:: Your assignment ::
List the four demographic characteristics that, according to the text on organizational commitment below, can influence affective commitment.

:: Extract to read ::
◇ ◇ ◇ ◇ ◇ ◇ ◇

Part of a series on |
Psychology |
---|
In organizational behavior and industrial and organizational psychology, organizational commitment is an individual's psychological attachment to the organization. Organizational scientists have also developed many nuanced definitions of organizational commitment, and numerous scales to measure them. Exemplary of this work is Meyer and Allen's model of commitment, which was developed to integrate numerous definitions of commitment that had been proliferated in the literature. Meyer and Allen's model has also been critiqued because the model is not consistent with empirical findings. It may also not be fully applicable in domains such as customer behavior. There has also been debate surrounding what Meyers and Allen's model was trying to achieve.
The basis behind many of these studies was to find ways to improve how workers feel about their jobs so that these workers would become more committed to their organizations.
Organizational commitment predicts work variables such as turnover, organizational citizenship behavior, and job performance. Some of the factors such as role stress, empowerment, job insecurity and employability, and distribution of leadership have been shown to be connected to a worker's sense of organizational commitment.
Meyer and Allen's (1991) three-component model of commitment was created to argue that commitment has three different components that correspond with different psychological states. Meyer and Allen created this model for two reasons: first "aid in the interpretation of existing research" and second "to serve as a framework for future research". [1] Their study was based mainly around previous studies of organizational commitment.
Meyer and Allen's research indicated that there are three "mind sets" which can characterize an employee's commitment to the organization. Mercurio (2015) extended this model by reviewing the empirical and theoretical studies on organizational commitment. Mercurio posits that emotional, or affective commitment is the core essence of organizational commitment. [2]
Affective Commitment is defined as the employee's positive emotional attachment to the organization. Meyer and Allen pegged AC as the "desire" component of organizational commitment. An employee who is affectively committed strongly identifies with the goals of the organization and desires to remain a part of the organization. This employee commits to the organization because they "want to".
This commitment can be influenced by many different demographic characteristics: age, tenure, sex, and education but these influences are neither strong nor consistent. The problem with these characteristics is that while they can be seen, they cannot be clearly defined. Meyer and Allen gave this example that "positive relationships between tenure and commitment maybe due to tenure-related differences in job status and quality" [1] In developing this concept, Meyer and Allen drew largely on Mowday, Porter, and Steers's (2006) [3] concept of commitment, which in turn drew on earlier work by Kanter (1968). [4] Mercurio (2015) stated that..."affective commitment was found to be an enduring, demonstrably indispensable, and central characteristic of organizational commitment". [2]
Continuance commitment is the "need" component or the gains versus losses of working in an organization.

◇ ◇ ◇ ◇ ◇ ◇ ◇

:: Records ::

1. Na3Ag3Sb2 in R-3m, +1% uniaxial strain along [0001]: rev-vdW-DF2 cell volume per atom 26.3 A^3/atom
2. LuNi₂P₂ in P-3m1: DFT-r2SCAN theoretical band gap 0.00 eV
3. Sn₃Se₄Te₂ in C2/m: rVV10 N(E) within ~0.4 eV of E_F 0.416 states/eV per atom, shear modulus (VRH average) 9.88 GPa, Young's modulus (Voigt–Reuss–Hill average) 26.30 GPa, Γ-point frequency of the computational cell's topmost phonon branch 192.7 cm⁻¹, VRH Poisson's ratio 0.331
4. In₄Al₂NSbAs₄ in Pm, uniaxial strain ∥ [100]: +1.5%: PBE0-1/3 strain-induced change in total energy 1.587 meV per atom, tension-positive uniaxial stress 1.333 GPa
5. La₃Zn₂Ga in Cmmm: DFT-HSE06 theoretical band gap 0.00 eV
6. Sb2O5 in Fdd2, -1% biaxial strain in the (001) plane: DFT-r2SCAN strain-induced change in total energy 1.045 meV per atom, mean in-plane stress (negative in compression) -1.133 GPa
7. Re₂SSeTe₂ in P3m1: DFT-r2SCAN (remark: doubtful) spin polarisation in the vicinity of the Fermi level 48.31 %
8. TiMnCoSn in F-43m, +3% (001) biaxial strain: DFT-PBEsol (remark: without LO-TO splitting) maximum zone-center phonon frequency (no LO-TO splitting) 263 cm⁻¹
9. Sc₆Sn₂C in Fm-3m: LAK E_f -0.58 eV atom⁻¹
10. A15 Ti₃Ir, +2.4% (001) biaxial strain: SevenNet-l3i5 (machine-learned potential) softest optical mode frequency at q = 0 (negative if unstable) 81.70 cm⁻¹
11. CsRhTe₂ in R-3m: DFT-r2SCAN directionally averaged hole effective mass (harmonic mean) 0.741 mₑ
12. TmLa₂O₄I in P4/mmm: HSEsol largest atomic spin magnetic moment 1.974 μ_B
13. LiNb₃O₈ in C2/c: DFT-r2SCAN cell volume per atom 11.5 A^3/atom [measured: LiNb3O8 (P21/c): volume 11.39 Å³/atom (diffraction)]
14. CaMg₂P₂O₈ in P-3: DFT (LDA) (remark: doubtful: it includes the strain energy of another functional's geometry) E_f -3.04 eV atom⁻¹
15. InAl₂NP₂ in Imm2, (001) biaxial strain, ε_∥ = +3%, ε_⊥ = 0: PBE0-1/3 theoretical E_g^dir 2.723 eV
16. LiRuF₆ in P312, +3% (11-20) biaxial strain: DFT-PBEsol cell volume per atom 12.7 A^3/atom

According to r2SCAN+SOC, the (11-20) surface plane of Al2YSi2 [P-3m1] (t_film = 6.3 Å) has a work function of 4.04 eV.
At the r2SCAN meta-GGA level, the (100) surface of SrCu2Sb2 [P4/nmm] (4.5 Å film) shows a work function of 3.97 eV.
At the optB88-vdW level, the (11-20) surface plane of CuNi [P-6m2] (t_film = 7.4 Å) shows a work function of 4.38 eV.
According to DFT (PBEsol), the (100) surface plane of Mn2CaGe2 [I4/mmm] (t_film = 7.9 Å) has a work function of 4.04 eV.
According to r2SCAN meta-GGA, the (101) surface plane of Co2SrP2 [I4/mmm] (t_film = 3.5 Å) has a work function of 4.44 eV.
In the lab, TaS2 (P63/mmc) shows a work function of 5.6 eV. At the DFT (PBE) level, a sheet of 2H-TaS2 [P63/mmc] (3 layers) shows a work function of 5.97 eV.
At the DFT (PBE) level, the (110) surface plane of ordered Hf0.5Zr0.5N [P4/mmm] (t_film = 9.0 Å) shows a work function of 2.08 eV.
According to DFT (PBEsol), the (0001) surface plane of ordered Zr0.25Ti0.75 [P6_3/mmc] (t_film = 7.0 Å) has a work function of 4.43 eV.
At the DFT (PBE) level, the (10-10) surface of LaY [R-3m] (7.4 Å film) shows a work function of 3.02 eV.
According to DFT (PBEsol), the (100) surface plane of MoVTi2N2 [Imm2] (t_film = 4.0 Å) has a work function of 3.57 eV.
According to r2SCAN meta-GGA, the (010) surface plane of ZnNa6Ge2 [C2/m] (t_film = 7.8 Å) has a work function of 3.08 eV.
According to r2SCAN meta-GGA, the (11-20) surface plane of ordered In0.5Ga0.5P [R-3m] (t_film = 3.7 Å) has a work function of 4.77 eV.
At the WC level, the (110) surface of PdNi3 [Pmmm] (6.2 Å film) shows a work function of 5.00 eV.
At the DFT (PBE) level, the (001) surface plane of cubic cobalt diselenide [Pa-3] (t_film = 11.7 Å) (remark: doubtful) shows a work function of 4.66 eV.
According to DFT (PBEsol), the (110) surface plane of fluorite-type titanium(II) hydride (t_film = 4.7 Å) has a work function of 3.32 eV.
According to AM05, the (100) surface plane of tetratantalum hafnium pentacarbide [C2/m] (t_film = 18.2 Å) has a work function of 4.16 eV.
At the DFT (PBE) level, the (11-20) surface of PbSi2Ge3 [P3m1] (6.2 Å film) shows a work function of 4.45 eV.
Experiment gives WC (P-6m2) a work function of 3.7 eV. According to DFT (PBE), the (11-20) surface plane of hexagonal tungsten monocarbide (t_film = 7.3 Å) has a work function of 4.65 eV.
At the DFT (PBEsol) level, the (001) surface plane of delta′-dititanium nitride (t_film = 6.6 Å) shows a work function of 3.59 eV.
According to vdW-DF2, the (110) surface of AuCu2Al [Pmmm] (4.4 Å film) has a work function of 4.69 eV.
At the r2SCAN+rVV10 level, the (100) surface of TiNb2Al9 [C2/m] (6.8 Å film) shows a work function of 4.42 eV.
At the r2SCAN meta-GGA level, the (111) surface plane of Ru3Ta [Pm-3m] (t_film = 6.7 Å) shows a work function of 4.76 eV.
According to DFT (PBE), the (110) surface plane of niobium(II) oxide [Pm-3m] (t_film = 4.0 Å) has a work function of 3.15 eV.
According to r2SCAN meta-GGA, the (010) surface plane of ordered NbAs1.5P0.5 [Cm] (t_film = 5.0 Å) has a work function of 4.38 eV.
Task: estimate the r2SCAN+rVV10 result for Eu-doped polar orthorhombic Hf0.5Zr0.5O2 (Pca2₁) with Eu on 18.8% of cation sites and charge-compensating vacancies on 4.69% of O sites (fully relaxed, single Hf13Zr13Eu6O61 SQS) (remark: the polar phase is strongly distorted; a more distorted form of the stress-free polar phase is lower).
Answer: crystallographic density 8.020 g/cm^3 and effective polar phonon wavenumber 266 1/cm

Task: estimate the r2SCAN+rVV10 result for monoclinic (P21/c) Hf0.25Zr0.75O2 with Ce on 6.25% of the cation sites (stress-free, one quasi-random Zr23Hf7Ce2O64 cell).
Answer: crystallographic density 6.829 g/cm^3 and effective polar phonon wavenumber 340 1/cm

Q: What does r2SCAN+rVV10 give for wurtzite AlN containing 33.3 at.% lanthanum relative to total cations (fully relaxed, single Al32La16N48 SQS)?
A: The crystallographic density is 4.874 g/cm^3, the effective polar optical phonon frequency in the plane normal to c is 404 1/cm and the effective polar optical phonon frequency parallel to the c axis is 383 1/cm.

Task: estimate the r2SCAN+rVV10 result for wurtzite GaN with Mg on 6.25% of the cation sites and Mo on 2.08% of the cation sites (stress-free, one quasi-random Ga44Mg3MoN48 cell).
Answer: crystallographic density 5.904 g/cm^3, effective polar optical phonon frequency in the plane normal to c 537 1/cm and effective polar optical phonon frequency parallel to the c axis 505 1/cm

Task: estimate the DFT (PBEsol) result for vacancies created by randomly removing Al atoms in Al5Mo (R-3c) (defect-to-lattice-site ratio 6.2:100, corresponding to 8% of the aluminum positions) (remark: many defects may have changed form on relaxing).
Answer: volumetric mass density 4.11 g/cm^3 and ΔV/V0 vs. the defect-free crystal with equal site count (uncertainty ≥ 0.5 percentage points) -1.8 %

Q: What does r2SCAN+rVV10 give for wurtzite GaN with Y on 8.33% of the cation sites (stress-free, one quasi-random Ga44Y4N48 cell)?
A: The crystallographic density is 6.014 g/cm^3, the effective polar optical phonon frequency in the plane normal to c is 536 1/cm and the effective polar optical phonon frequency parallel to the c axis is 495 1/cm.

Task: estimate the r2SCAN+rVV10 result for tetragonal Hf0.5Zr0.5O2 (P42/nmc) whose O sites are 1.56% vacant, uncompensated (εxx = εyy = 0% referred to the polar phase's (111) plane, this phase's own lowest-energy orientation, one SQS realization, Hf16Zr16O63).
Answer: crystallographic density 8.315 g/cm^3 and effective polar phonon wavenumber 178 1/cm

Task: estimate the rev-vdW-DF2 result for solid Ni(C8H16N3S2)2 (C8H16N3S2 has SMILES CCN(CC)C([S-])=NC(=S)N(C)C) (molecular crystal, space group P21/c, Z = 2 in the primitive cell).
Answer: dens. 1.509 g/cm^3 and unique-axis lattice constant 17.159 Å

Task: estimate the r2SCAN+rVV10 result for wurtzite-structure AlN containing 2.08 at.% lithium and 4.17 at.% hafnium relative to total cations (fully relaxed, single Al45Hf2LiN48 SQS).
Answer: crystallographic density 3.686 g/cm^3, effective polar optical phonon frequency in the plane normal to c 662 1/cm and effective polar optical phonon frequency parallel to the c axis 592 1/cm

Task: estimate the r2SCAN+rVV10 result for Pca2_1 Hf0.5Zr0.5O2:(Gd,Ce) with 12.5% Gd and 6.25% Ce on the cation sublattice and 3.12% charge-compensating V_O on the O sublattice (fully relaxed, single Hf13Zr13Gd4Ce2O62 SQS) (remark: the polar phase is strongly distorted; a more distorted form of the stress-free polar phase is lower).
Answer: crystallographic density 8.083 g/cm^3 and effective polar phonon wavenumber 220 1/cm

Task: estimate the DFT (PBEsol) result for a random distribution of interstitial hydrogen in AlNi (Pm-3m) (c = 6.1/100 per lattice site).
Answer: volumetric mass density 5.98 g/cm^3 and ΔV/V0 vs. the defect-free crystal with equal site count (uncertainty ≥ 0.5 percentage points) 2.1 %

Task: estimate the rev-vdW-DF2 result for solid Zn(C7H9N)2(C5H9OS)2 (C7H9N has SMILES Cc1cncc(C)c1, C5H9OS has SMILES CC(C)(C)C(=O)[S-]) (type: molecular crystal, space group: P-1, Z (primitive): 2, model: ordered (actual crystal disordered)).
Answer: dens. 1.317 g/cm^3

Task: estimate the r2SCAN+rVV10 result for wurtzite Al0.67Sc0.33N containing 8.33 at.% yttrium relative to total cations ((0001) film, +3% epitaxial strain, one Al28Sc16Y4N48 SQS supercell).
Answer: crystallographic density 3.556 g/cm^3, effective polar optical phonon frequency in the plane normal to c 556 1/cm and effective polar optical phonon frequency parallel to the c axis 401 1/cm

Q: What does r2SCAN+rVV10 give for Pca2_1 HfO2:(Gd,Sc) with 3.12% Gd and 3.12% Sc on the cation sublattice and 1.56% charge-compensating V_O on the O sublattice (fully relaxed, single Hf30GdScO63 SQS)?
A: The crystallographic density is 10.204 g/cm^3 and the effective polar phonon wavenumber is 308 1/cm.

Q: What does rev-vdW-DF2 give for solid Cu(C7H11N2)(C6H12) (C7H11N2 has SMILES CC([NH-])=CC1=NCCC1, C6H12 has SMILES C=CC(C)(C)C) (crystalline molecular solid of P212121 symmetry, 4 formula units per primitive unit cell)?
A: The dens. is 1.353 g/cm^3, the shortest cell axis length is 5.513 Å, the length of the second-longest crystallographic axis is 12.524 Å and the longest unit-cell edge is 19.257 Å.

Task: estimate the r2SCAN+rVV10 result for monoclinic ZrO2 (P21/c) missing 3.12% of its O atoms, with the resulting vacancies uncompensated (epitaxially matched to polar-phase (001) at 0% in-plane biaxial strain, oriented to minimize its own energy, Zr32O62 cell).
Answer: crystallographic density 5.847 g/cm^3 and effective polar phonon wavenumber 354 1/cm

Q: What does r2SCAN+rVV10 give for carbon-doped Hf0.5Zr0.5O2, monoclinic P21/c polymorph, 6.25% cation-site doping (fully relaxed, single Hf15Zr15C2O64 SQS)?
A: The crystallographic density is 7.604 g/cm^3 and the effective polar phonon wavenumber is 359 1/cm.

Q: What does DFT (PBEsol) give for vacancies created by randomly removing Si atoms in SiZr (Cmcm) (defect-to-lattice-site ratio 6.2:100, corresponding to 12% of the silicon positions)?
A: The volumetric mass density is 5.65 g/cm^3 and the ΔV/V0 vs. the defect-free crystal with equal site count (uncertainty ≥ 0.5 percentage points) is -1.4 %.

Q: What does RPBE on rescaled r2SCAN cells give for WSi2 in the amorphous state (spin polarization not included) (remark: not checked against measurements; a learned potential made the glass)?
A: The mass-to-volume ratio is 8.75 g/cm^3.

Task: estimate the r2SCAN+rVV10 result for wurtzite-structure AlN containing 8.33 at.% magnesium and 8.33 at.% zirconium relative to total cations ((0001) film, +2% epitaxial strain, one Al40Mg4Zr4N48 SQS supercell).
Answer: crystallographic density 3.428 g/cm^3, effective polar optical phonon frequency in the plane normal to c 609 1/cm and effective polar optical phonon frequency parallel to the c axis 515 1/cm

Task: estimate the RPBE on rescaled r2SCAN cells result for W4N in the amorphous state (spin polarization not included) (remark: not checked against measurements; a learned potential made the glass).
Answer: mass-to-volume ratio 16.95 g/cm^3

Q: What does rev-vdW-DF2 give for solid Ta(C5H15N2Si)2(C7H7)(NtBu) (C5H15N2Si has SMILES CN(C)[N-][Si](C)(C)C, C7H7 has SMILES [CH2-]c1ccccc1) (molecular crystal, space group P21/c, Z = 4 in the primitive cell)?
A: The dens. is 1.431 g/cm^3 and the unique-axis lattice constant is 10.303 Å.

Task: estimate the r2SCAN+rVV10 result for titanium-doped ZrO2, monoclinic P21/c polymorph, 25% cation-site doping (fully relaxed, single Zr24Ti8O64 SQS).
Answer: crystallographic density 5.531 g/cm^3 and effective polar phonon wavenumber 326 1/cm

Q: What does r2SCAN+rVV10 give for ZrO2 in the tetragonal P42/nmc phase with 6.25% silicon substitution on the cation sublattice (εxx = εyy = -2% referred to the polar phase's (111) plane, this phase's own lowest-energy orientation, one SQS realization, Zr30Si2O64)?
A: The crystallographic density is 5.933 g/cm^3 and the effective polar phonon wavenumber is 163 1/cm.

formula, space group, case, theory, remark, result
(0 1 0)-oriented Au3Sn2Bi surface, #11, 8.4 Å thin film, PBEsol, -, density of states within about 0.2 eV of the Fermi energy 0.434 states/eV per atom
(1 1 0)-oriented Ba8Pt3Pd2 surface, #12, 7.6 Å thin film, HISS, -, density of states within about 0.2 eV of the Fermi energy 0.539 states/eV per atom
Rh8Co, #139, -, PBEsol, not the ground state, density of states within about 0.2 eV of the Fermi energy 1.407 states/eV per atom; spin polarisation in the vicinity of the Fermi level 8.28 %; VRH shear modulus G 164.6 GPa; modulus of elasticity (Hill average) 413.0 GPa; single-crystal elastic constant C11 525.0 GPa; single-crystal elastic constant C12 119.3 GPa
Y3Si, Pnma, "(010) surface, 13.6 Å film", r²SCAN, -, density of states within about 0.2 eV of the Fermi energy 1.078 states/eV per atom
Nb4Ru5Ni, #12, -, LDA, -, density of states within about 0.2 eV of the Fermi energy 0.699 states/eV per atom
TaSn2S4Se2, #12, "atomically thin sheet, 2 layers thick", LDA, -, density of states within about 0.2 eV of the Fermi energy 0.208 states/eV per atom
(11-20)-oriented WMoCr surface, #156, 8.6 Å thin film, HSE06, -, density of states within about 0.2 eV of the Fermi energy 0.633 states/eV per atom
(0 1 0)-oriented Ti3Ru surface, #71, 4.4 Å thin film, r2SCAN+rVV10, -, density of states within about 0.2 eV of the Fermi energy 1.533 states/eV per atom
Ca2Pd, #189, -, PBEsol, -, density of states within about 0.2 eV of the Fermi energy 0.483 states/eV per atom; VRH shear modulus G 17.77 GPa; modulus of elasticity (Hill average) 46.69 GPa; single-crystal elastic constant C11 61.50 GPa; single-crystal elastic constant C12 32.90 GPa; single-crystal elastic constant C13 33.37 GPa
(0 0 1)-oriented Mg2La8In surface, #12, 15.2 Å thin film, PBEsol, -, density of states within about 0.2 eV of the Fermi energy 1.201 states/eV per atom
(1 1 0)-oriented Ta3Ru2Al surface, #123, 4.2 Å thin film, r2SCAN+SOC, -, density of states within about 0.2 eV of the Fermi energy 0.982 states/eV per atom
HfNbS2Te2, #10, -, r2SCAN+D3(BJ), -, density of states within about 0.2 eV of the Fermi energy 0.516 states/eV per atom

◇ ◇ ◇ ◇ ◇ ◇ ◇

:: Reply ::
Age, tenure, sex, and education.